Starting at the first line of the data below, write out each line exactly until you reach the line containing "With r2SCAN, we obtain for Co2CuAl4", and include that line too.
################
DFT results

With r2SCAN, we obtain for Co2CuAl4 (space group C2/m) a near-Fermi-level density of states (DOS, window half-width ≈ 0.2 eV) of 0.495 states/eV per atom, a spin polarization near the Fermi level of -46.41 % and a largest atomic spin magnetic moment of 1.250 Bohr magnetons.
Calculations on NiCo6Ge2Si2 (space group P3m1) with SCAN (remark: doubtful: it includes the strain energy of another functional's geometry) yield an E_form of -0.25 eV/atom.
Calculations on Ru2BaSiP (space group I4mm) with LDA yield a volume of 18.9 Å3/atom.
With r2SCAN, we obtain for Be2CdS2Se (space group R3m) a calculated smallest direct gap of 1.546 eV.
With HSE06, we obtain for BiInS2 (space group R-3m) (+0.8% isotropic strain within the (0001) plane) a calculated band gap E_g of 0.00 eV.
With BEEF-vdW, we obtain for HgRuBa2N (space group P4/mmm) a near-Fermi-level density of states (DOS, window half-width ≈ 0.2 eV) of 0.561 states/eV per atom.
Calculations on KH2OCl (space group Pmma) with r2SCAN yield a bulk modulus K of 18 GPa.
Calculations on NiCo3Fe4 (space group I4/mmm) with r2SCAN yield a magnetization M of 2.28 μB/atom.
Calculations on Sn3In3Au4Sb2 (space group R3m) (+0.5% isotropic strain within the (0001) plane) with PET-OMAD-S (machine-learned potential) yield an elastic strain energy of 0.082 meV per atom and an average of the two in-plane principal stresses (tension taken as positive) of 0.098 GPa.
With HSE06, we obtain for HfSc2SrO6 (space group P4/mmm) an E_form of -2.96 eV/atom.
With HSE06, we obtain for TlNaO (space group Pmmn) (remark: doubtful: it relaxed to a cell whose proportions differ from the given one's by over 8%) a calculated band gap E_g of 1.78 eV.
Calculations on SnScN2 (space group P4/mmm) with PET-OMAD-S (machine-learned potential) yield a lowest optical phonon frequency at Γ (imaginary shown as negative) of 153.2 1/cm.
With HSE06, we obtain for LiBrF6 (space group R-3m) an E_form of -1.30 eV/atom.
Calculations on Mg4ScSe5 (space group I4/mmm) with PBEsol yield an E_form of -1.32 eV/atom.
With rMS-RPBEl, we obtain for Mg4STe3 (space group R3m) a calculated smallest direct gap of 2.368 eV.
With HSE06, we obtain for AuAs3O6 (space group P2/m) a calculated band gap E_g of 1.42 eV.
Calculations on Al4GaSbAs4 (space group Imm2) with PET-OMAD-S (machine-learned potential) yield a G_H of 34.70 GPa, an aggregate Young's modulus Y (VRH) of 87.87 GPa, a Poisson's ratio (Voigt–Reuss–Hill average) of 0.266, a Vickers hardness H_V from an empirical formula of 5.240 GPa, an isotropic aggregate V_P of 5.120 km/s and a v_t (polycrystal) of 2.890 km/s.
With LDA, we obtain for Ni2AgS4 (space group P2/m) (at 9 GPa) a near-Fermi-level density of states (DOS, window half-width ≈ 0.4 eV) of 0.441 states/eV per atom.
Calculations on MnFe7 (space group I4/mmm) with PET-OMat-S (machine-learned potential) yield an E_form of 0.03 eV/atom.
With HSE06, we obtain for BiAgSrBa (space group F-43m) a median energy of optical excitations of 0.938 eV.
With HSE06, we obtain for Mg4Sn3 (space group Immm) (+3.6% shear strain between [100] and [010]) a calculated band gap E_g of 0.00 eV.
Calculations on FeKO3 (space group R-3) with LAK yield an effective mass of electrons of 3.40 m₀.
With HSEsol, we obtain for Rb2Ag2ZrSe4 (space group C222) a strong-absorption onset (α = 10 μm⁻¹) of 3.392 eV, a reflectance at 589 nm of 17.15 %, a refractive index n (λ = 589 nm) of 2.414, an Im(ñ) at 589 nm of 0.000, a refractive index n (λ = 193 nm) of 1.840 and an Im(ñ) at 193 nm of 1.165.
In the lab, RbCN (cubic, Fm-3m) shows a density of 2.32 g/cm³. Calculations on RbCN (space group R3m) with HSE06 yield a mass per unit volume of 2.732 g/cm³, a mean distance to the closest neighbouring atom of 1.792 Å, an a of 5.617 Å, a c-axis lattice parameter of 7.442 Å and a mean distance d_avg of the 8 nearest atoms from the Rb site of 3.266 Å.
Calculations on CoIr3 (space group I4/mmm) (+1% axial strain in the [001] direction) with OFR2 yield a calculated band gap E_g of 0.00 eV.
Calculations on PbLa (space group Pm-3m) with WC yield a near-Fermi-level density of states (DOS, window half-width ≈ 0.2 eV) of 1.421 states/eV per atom and a mean carrier speed at the Fermi energy of 3.860 10⁵ m/s.
In the lab, SeS (phase not stated) at ambient pressure shows a density of 3.29 g/cm³. With HSE06+D3, we obtain for SeS (selenium monosulfide) (space group P1) (at a pressure of 3 GPa) an a of 4.082 Å, a b lattice parameter of 4.148 Å, a c-axis lattice parameter of 9.280 Å, a mass per unit volume of 3.991 g/cm³, a mean distance to the closest neighbouring atom of 2.152 Å and a shortest bond length from Se to its first coordination sphere of 2.208 Å.
Calculations on PbH3BrClF (space group Pnma) (using the SnH3BrClF cell parameters) with r²SCAN+D3(BJ) yield a hole effective mass (harmonic mean over directions) of 2.756 m₀.
Calculations on Cr4Ta3 (space group I4/mmm) (using the Ta3Nb4 cell parameters) with r2SCAN (remark: doubtful) yield a G_H of 30.06 GPa, an aggregate Young's modulus Y (VRH) of 55.09 GPa, a second-order elastic constant C11 of 104.7 GPa, a second-order elastic constant C12 of 8.49 GPa, a second-order elastic constant C13 of -7.83 GPa and a second-order elastic constant C33 of 13.61 GPa.
Calculations on Pd7Cd (space group Fm-3m) with OFR2 yield a volume of 15.1 Å3/atom.
Calculations on ZrHfAsP (space group P-6m2) with PET-MAD-S 1.6 (machine-learned potential) yield an E_form of -1.43 eV/atom.
Calculations on B20 CrGe (space group P213) (at 3 GPa) with r2SCAN yield a calculated band gap E_g of 0.00 eV.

Simulation summary

1. tetragonal Ca₂MgNP in P4/mmm: PBEsol calculated band gap 0.00 eV
2. epsilon-indium sulfide, -3% biaxial strain in the (11-20) plane: HSE06 lattice constant a 6.492 Å, unit-cell edge length c 17.14 Å, ρ 5.042 g/cm3, average nearest-neighbor distance ⟨dNN⟩ 2.518 Å, minimum first-shell coordination distance d_min of S 2.508 Å, maximum first-shell bond length around sulfur 2.747 Å; vs measured: unstrained In2S3 (I41/amd): density = 4.63 g/cm³; unstrained In2S3 (R-3c): a = 6.561, c = 17.57 Å (diffraction)
3. monoclinic Ag₃CuIn₂ in Pm, +2.25% shear strain between [001] and [010]: HSE06 D(E) averaged from about 0.2 eV below to about 0.2 eV above EF 0.228 states/eV per atom, energy difference ΔE with respect to the unstrained lattice 1.033 meV/atom, shear stress 0.713 GPa
4. hexagonal AgSbSr in P-6m2: SCAN ΔEf -0.81 eV per atom
5. TaVTi4Ga2 in I4/mmm, -1% biaxial strain in the (001) plane: v2-sregTM D(E) averaged from about 0.2 eV below to about 0.2 eV above EF 1.150 states/eV per atom, near-EF spin polarization -10.49 %, maximum spin magnetic moment on a single atom 1.255 Bohr magnetons
6. rhombohedral BiCd₂O₆Sb in R-3: HSE06+BSE refractive index at λ = 589 nm from the Bethe–Salpeter equation 2.488
7. rhombohedral Cd₄PbTe₅ in R3m: r2SCAN (remark: without LO-TO splitting) highest phonon wavenumber at q = 0 (without LO–TO splitting) 153 cm⁻¹
8. rhombohedral CdHg₂Te₄Zn in R3m: WC volume per atom 33.2 Å³ per atom
9. beta-gallium oxide in C2/m, -2.4% uniaxial strain along [100], other dimensions held: PET-MAD-S 1.6 (machine-learned potential) energy difference ΔE with respect to the unstrained lattice 4.946 meV/atom, applied uniaxial stress (σ > 0 for tension) -6.346 GPa
10. tetragonal AuCa₂Pd in P4/mmm: r2SCAN ρab (phonon-limited, 300 K) 11.50 uOhm cm, phonon resistivity ρph parallel to c at T = 300 K 10.16 uOhm cm, electron-phonon mass enhancement parameter λ 0.276, average distance an electron travels between collisions at 300 K 14.00 nm
11. CdHg4Zn3Se8 in R3m: r2SCAN volume per atom 26.8 Å³ per atom
12. trigonal Al₂GaN₃ in P-3m1, +3.6% shear strain between [0001] and [1-100]: DD-r2SCANH calculated band gap 4.56 eV; vs measured: Al2GaN3 (alloy, P63mc): band gap = 4.87 eV (film, optical transmittance and reflectance)
13. NbCo2Zn in Fm-3m, +2.4% biaxial strain in the (001) plane: N12 D(E) averaged from about 0.2 eV below to about 0.2 eV above EF 0.795 states/eV per atom, average vF 2.235 10⁵ m/s, near-EF spin polarization 21.50 %, maximum spin magnetic moment on a single atom 0.365 Bohr magnetons, energy difference ΔE with respect to the unstrained lattice 7.625 meV/atom, average in-plane stress (σxx + σyy)/2 (tensile > 0) 4.555 GPa
14. trigonal Br₆HgLaTl in P312, at 1 GPa: HSEsol calculated direct band gap 2.749 eV
15. tetragonal AuNi₄Sn₃ in P4/mmm, on the lattice of Ni4AuGa3: r2SCAN average nearest-neighbor distance ⟨dNN⟩ 2.526 Å, mean first-shell distance at the Sn site 2.567 Å
16. monoclinic NbSi₂Ta₂Zr in Cm: mBEEF D(E) averaged from about 0.2 eV below to about 0.2 eV above EF 0.603 states/eV per atom
17. hexagonal SiSn₂Ti₃Zr₃ in P-62m: r2SCAN calculated band gap 0.00 eV
18. Sb3AsNb4O16 in P1: PBEsol (remark: without LO-TO splitting) highest phonon wavenumber at q = 0 (without LO–TO splitting) 881 cm⁻¹
19. PtTe in Cmcm: PET-MAD-S 1.6 (machine-learned potential) max. Γ phonon freq. (computed cell) 160.9 cm⁻¹
20. Cu2Ge in Fm-3m: LDA D(E) averaged from about 0.2 eV below to about 0.2 eV above EF 0.365 states/eV per atom, average vF 10.72 10⁵ m/s
21. hexagonal AlGaHf₄N₂ in P-6m2: PBEsol D(E) averaged from about 0.2 eV below to about 0.2 eV above EF 0.314 states/eV per atom, G_Hill 110.3 GPa, Hill-averaged Young's modulus 271.4 GPa, C11 310.4 GPa, C12 89.09 GPa, C13 109.3 GPa
22. Ba2CuO2F in R-3m, +1% biaxial strain in the (0001) plane: r2SCAN strain along the (0001) plane normal -1.794 %
23. rhombohedral B₇NSb₆ in R3: TASK directional harmonic mean hole mass ⟨1/mh*⟩⁻¹ 0.719 m_e
24. Ba2MgTeO6 in C2/m, on the lattice of Sr2MgTeO6: LDA calculated direct band gap 2.722 eV
25. rhombohedral CoRuSi₃V in R3m, -1% biaxial strain in the (0001) plane: r2SCAN+rVV10 volume per atom 13.7 Å³ per atom
26. Be3HgS2Se2 in Fmm2: HSE06 directional harmonic mean hole mass ⟨1/mh*⟩⁻¹ 0.354 m_e, ΔE_mix vs. P-4m2 Be₂SSe and P-4m2 Hg₂SSe 63.84 meV/atom
27. orthorhombic Al₂Co₂GaSi in Imma: LDA (remark: doubtful: it includes the strain energy of another functional's geometry) ΔEf -0.44 eV per atom
28. rhombohedral Br₆Ge₂KTl in R3: PBEsol directional harmonic mean hole mass ⟨1/mh*⟩⁻¹ 0.139 m_e, G_Hill 5.77 GPa, Hill-averaged Young's modulus 14.35 GPa, C11 19.20 GPa, C12 9.20 GPa
29. MgZn4Se3Te2 in Cm: PBEsol (remark: without LO-TO splitting) highest phonon wavenumber at q = 0 (without LO–TO splitting) 291 cm⁻¹
30. rhombohedral MgO₂Zn in R3m, at 2.5 GPa: LAK volume per atom 11.9 Å³ per atom
31. monoclinic MgSeTeZn in Cc: LDA ΔEf -0.77 eV per atom
32. cubic cobalt phosphoselenide in P2₁3: r2SCAN volume per atom 14.5 Å³ per atom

DFT results

formula	functional	remark	result
Ta on Zr's site beside an adatom of H in free-standing monolayer 1T-ZrS2	r2SCAN+rVV10	a lower bound, as the guest's own compounds aren't counted; not checked against measurements	energy of formation of the uncharged defect in zirconium-rich conditions, with tantalum referred to body-centred cubic Ta and hydrogen to gaseous H₂ 2.91 eV; energy of formation of the uncharged defect in sulfur-rich conditions, with tantalum referred to body-centred cubic Ta and hydrogen to gaseous H₂ -2.28 eV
################
## RESPONSE
DFT results

With r2SCAN, we obtain for Co2CuAl4 (space group C2/m) a near-Fermi-level density of states (DOS, window half-width ≈ 0.2 eV) of 0.495 states/eV per atom, a spin polarization near the Fermi level of -46.41 % and a largest atomic spin magnetic moment of 1.250 Bohr magnetons.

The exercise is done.